A wind load design method for ground-mounted multi-row solar arrays based on a compilation of wind tunnel experiments

Abstract

This paper presents a concise method for determining the design wind loads for multi-row ground-mounted solar arrays, including both static and dynamic wind load coefficients compatible with the ASCE 7, based on a compilation of wind tunnel experiments conducted by RWDI using rigid pressure models. The proposed method addresses the well-established shortcomings of the ASCE 7–16 definition of ‘rigid structure’ based on the frequency of 1 ​Hz when applied to such arrays and the need identified in SEAOC PV2 (2017) that ground-mounted arrays with numerous repetitive structures shall consider vortex shedding and consequent dynamic resonant effects. Comparisons to other sources available in the technical literature have been made where possible, which are largely satisfactory, and an illustrative example is provided to assist practitioners in applying the proposed method.
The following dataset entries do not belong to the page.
Compound; Space group; System; Theory; Remark; Emission width at 0 K (electron capture at charge +1) [eV]; Emission width at 0 K (hole capture at charge 0) [eV]
diamond cubic Si; Fd-3m; Ga on Si's site next to Pt on Si's site, net spin 0 μB at charge +1 and 1 μB at charge 0; HISS; such values missed their lab check; 0.11; 0.11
First-principles data

* orthorhombic IrHgBi₂O₈ (Cmmm): r2SCAN average volume per atom 14 Å³ per atom
* orthorhombic Au₅Pd₆As (Immm): r2SCAN 450 nm reflectance 52 %, 550 nm reflectance 58 %, 633 nm reflectance 62 %, 650 nm reflectance 62 %
* monoclinic N₂SeS₂O₂ (C2/c): r2SCAN+rVV10 hole effective mass at 8° from [101̄] 0.83 mₑ, hole effective mass at 30° from the normal to the ab plane 1.6 mₑ, mh* (∥ b) 3.3 mₑ
* monoclinic NpSr₂Cs₂S₆ (C2/m): r2SCAN+rVV10 average volume per atom 33 Å³ per atom
* tetragonal PaTmN₂Se (I4mm): r2SCAN electron effective mass 1.60 mₑ
* C14H16N2O2 (C2/c): r2SCAN+rVV10 average atomic basin volume of carbon from Bader analysis 10.3 Å³, average atomic basin volume of hydrogen from Bader analysis 5.6 Å³, average atomic basin volume of oxygen from Bader analysis 12.6 Å³, average atomic basin volume of nitrogen from Bader analysis 16.0 Å³
* orthorhombic Sn₃Ag₂Ca₂ (Cmcm): r2SCAN mean imaginary dielectric constant ε₂ due to interband transitions at wavelengths of 800 to 2500 nm 14
* trigonal Al₃LaBr₁₂ (P3₁21): r2SCAN+rVV10 lanthanum electric field gradient (Vzz) -4.17 ×10²¹ V/m², (Vxx − Vyy)/Vzz at the La site 0.93, magnitude of e²qQ/h at the La site 20.8 MHz, highest zero-field quadrupole resonance frequency of the La nuclei 4.04 MHz
* rhombohedral PuTlSe₂ (R3̄m): r2SCAN+rVV10 formation energy from the elements -1.4 eV/atom
* LiNbSiO5 (C2/c): r2SCAN average volume per atom 12 Å³ per atom
* tetragonal Ga₃Zn₄Ca₂Si (P4̄m2): r2SCAN formation energy from the elements -0.4 eV/atom
* orthorhombic Co₂FeScSb₂ (Pmn2₁): r2SCAN electron occupation of the 3d subshell per scandium atom 2.0, DOS-weighted average of E − EF over occupied Sc 3d states -1.99 eV, electron occupation of the 3d subshell per iron atom 6.6, DOS-weighted average of E − EF over occupied Fe 3d states -3.08 eV, electron occupation of the 3d subshell per cobalt atom 8.1, DOS-weighted average of E − EF over occupied Co 3d states -1.58 eV
* tetragonal AlGaHgTe₄ (I4̄): r2SCAN+rVV10 shortest Al–Te distance 2.63 Å, shortest Ga–Te distance 2.64 Å, shortest Hg–Te distance 2.83 Å
* tetragonal Ga₂InTe₄ (I4̄2m): r2SCAN+rVV10 N(EF) with SOC 0.34 per eV per atom
* orthorhombic BiY₅Sb₄ (Immm): r2SCAN+rVV10 density of states at the Fermi level 0.11 per eV per atom
* orthorhombic Nb₃TiHf (Cmcm): r2SCAN net magnetization 0.0 μB per atom
* Y2SnSe4 (C2/m): r2SCAN+rVV10 energy above the ground-state hull 70 meV per atom, cohesive energy (E_coh) 4.91 eV/atom, mass density 4.97 g/cm^3, E_form (SOC) -1.628 eV/atom
* monoclinic Li₂Cu₃Se₄O₁₄ (C2/c): r2SCAN+U formation energy from the elements -1.1 eV/atom
* double perovskite EuNaCs₂F₆: r2SCAN average atomic basin volume of cesium from Bader analysis 33.3 Å³, average atomic basin volume of sodium from Bader analysis 8.2 Å³, average atomic basin volume of europium from Bader analysis 14.7 Å³, average atomic basin volume of fluorine from Bader analysis 16.5 Å³
* tetragonal SnCuAg₂ (P4/mmm): r2SCAN (remark: metallic, and in good metals electrons carry most of the heat) bulk-to-shear modulus ratio 3.72, longitudinal sound velocity 3.73 km/s, transverse wave speed cT 1.66 km/s, average elastic wave velocity vm 1.87 km/s, ΘD 216 K, minimum lattice thermal conductivity 0.59 W/(m K)
* orthorhombic BiSc₄P₂ (Cmcm): r2SCAN density of states at the Fermi level 0.60 per eV per atom
* CsNaAgI3 (P21/m): r2SCAN+rVV10 formation energy from the elements -1.2 eV/atom
* K2Bi2SnSe6 (P-31m): r2SCAN+rVV10 energy above the ground-state hull 37 meV per atom, cohesive energy (E_coh) 3.18 eV/atom, mass density 5.34 g/cm^3, E_form (SOC) -0.704 eV/atom
* orthorhombic Cu₅RhNi₂ (Pbam): r2SCAN mean imaginary dielectric constant ε₂ due to interband transitions at wavelengths of 800 to 2500 nm 67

Task: estimate the r2SCAN result for InGaN₂ (No. 115) (-3% (001) biaxial strain, out-of-plane dimension fixed).
Answer: strain energy per atom 29.55 meV/atom and mean in-plane stress σ∥ (positive = tensile) -12.33 GPa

formula, symmetry, method, result
tetragonal TaFe₄Al₃, P4/mmm, DFT (r2SCAN), orbital-resolved DOS at EF for Ta 5d (eV⁻¹ per Ta atom) 0.18; orbital-resolved DOS at EF for Fe 3d (eV⁻¹ per Fe atom) 0.31; orbital-resolved DOS at EF for Al 3p (eV⁻¹ per Al atom) 0.099
monoclinic CsCuPuCl₆, C2, r2SCAN+rVV10, ΔEf -1.87 eV atom⁻¹
tetragonal AgInGeO₄, I4̄, r2SCAN shifted to the HSE06 gap, refractive index n (λ → ∞) 1.82; high-frequency relative permittivity 3.31; refractive index at a wavelength of 589 nm 1.89; optical birefringence (λ → ∞) 0.054; Δn at 589 nm 0.055; threshold energy for direct absorption of 1 per micrometer 2.64 eV
LiSn2SbTe4, P2/m, r2SCAN+rVV10, Fermi-level DOS including spin-orbit effects 0.11 per eV per atom
orthorhombic Tl₄Bi₂S₅, Pnma, r2SCAN+rVV10, nearest-neighbour Bi–S distance 2.65 angstrom; nearest-neighbour Tl–S distance 2.88 angstrom
rhombohedral NaTiSn(PO₄)₃, R3c, DFT (r2SCAN), magnitude of the Ti quadrupole coupling constant 3.03 MHz; highest nuclear quadrupole resonance frequency of titanium 0.650 MHz; zz component of the Sn electric-field-gradient tensor in its principal axis system 0.87 ×10²¹ V/m²; ηQ(Sn) 0.00; zz component of the P electric-field-gradient tensor in its principal axis system 0.82 ×10²¹ V/m²; ηQ(P) 0.44
rhombohedral MgNi₆In₈, R3̄, DFT (r2SCAN), V/N 17.4 Å³ per atom
Rb4KBr5, Immm, r2SCAN+rVV10 shifted to the HSE06 gap, index of refraction for a-polarized light (589 nm) 1.62; refractive index n along [010] at λ = 589 nm 1.62; refractive index n in the crystallographic c direction at λ = 589 nm 1.63
rhombohedral BiMgCo₃O₈, R3̄m, DFT (r2SCAN), band gap Eg neglecting spin-orbit coupling (r2SCAN) 0.21 eV
cubic HfPtSn, F4̄3m, DFT (r2SCAN), avg. Bader charge (Hf) 1.81 e; avg. Bader charge (Pt) -2.01 e; avg. Bader charge (Sn) 0.19 e
monoclinic Na₄Pd₃RhO₈, C2/m, hybrid DFT (HSE06), largest unsigned sphere-projected magnetic moment among rhodium sites 0.58 μB
triclinic C₅H₅AuClNO, P1̄, hybrid DFT (HSE06), computed bandgap energy 2.90 eV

Simulation summary

Q: What does rev-vdW-DF2 give for the reaction MoHO2Br* + H* → MoO2Br* + H2* on Mo(110) (remark: this method missed its lab check)?
A: The activation barrier from the separately adsorbed reactants is 1.17 eV.

Q: What does RPBE//rev-vdW-DF2 give for the conversion of adsorbed RuO(OH) and adsorbed hydrogen into adsorbed RuO and adsorbed H$_{2}$O on Ru(10$\bar{1}$1) (remark: the saddle is only one stage's, and another may be higher; DFT didn't follow the whole path)?
A: The activation barrier from the separately adsorbed reactants is 1.09 eV.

DFT results

1. AgCNSe (Pnnm), on the lattice of AgCNS: DD-r2SCANH calculated direct band gap 3.912 eV, median ħω of optical transitions 8.020 eV
2. AlSbO<sub>4</sub> (Cmcm): sX-LDA calculated direct band gap 3.086 eV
Calculated properties

crystal  system  theory  remark  distance from the N atom to its nearest neighbour, In (charge -1) [Å]  displacement of the N atom from the lattice site (charge -1) [Å]
bixbyite In2O3  nitrogen-for-oxygen substitution  r2SCAN  this charge state isn't settled  2.09  0.02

Simulation summary

| Formula | Space group | Case | Method | Remark | Result | measured |
|---|---|---|---|---|---|---|
| ordered InP0.25As0.25Sb0.5 | Pmm2 | - | HSE06 | - | calculated VBM–CBM gap 0.36 eV | - |
| BeHg2ZnTe4 | R3m | (10-10) plane strained biaxially by +2.4%, remaining dimensions unchanged | PBEsol | doubtful: the gap is so narrow that the bands may be crossed or inverted | calculated direct gap E_g,dir 0.074 eV | - |
| AgNaSn2Cl6 | R3 | - | PET-MAD-S 1.6 (machine-learned potential) | - | shear modulus (VRH average) 2.83 GPa; modulus of elasticity (Hill average) 7.74 GPa; elastic constant C11 18.59 GPa; elastic constant C12 13.58 GPa; elastic constant C13 5.04 GPa; elastic constant C33 10.71 GPa | - |
| ordered Ga0.8Al0.2As0.6Sb0.4 | R3m | (10-10) in-plane biaxial strain of +1.2% | r2SCAN | - | lattice parameter c 51.30 angstrom; mass density 5.022 g/cc; average nearest-neighbor distance 2.516 angstrom; smallest first-neighbour distance of antimony 2.591 angstrom; d_max from Sb to its first coordination shell 2.678 angstrom; out-of-plane strain ε_⊥ for the (10-10) orientation -0.683 % | - |
| inverse perovskite Sr3SnO | - | under uniaxial strain of -1.6% in the [001] direction | PBEsol | without LO-TO splitting | highest optical phonon frequency at Γ 276 1/cm | - |
| CsTlTeSe4 | Cm | - | RPA@r2SCAN | - | E_f -0.49 eV/atom | - |
| SrAuIn2Ge | I4mm | - | r2SCAN+SOC | - | density of states N(E) averaged over approximately E_F ± 0.2 eV 0.238 states/eV per atom | - |
| Sc2CdO4 | R3m | - | RPA@r2SCAN | - | E_f -2.99 eV/atom | - |
| Ga2O3 | Pbcn | - | r2SCAN+rVV10 | - | calculated VBM–CBM gap 3.29 eV | Ga2O3 (γ, defect spinel): band gap = 5.0 eV |
| NbMo3Al4 | Pm | - | PBEsol | without LO-TO splitting | highest optical phonon frequency at Γ 371 1/cm | - |
| TaRuO4 | Cmmm | - | r2SCAN | without LO-TO splitting | highest optical phonon frequency at Γ 763 1/cm | - |
| Sr2MgI6 | C2/m | - | PBEsol | doubtful: it includes the strain energy of another functional's geometry | E_f -1.66 eV/atom | - |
DFT results

1. Mg₂PCl (R3m), S_Cl, 1 in 7: GGA-PBE ΔE_sub 0.1 eV
2. SrAu₅ (P6/mmm): PBE+D3(BJ) density of states within about 0.4 eV of the Fermi energy 0.350 states/eV per atom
Calculated properties

Sr4Ru2TeO12 (C2/m) / DFT (r2SCAN) / average volume per atom: 12.9 Å³/atom
Ag3GaSiO5 (C2221) / DFT (r2SCAN) / average volume per atom: 13.6 Å³/atom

It is important to note that the method and data presented in this paper assume that wind-induced deflections are small, and thus, the structure is not flexible; flexible structures such as unrestrained single-axis trackers are also prone to aeroelastic effects and torsional instabilities, which are beyond the scope of this paper. Sources of uncertainty are discussed and, in an effort to minimize these uncertainties when predicting design wind loads, it is the authors’ hope that the dataset presented herein be augmented by other contributors to form the basis for codification.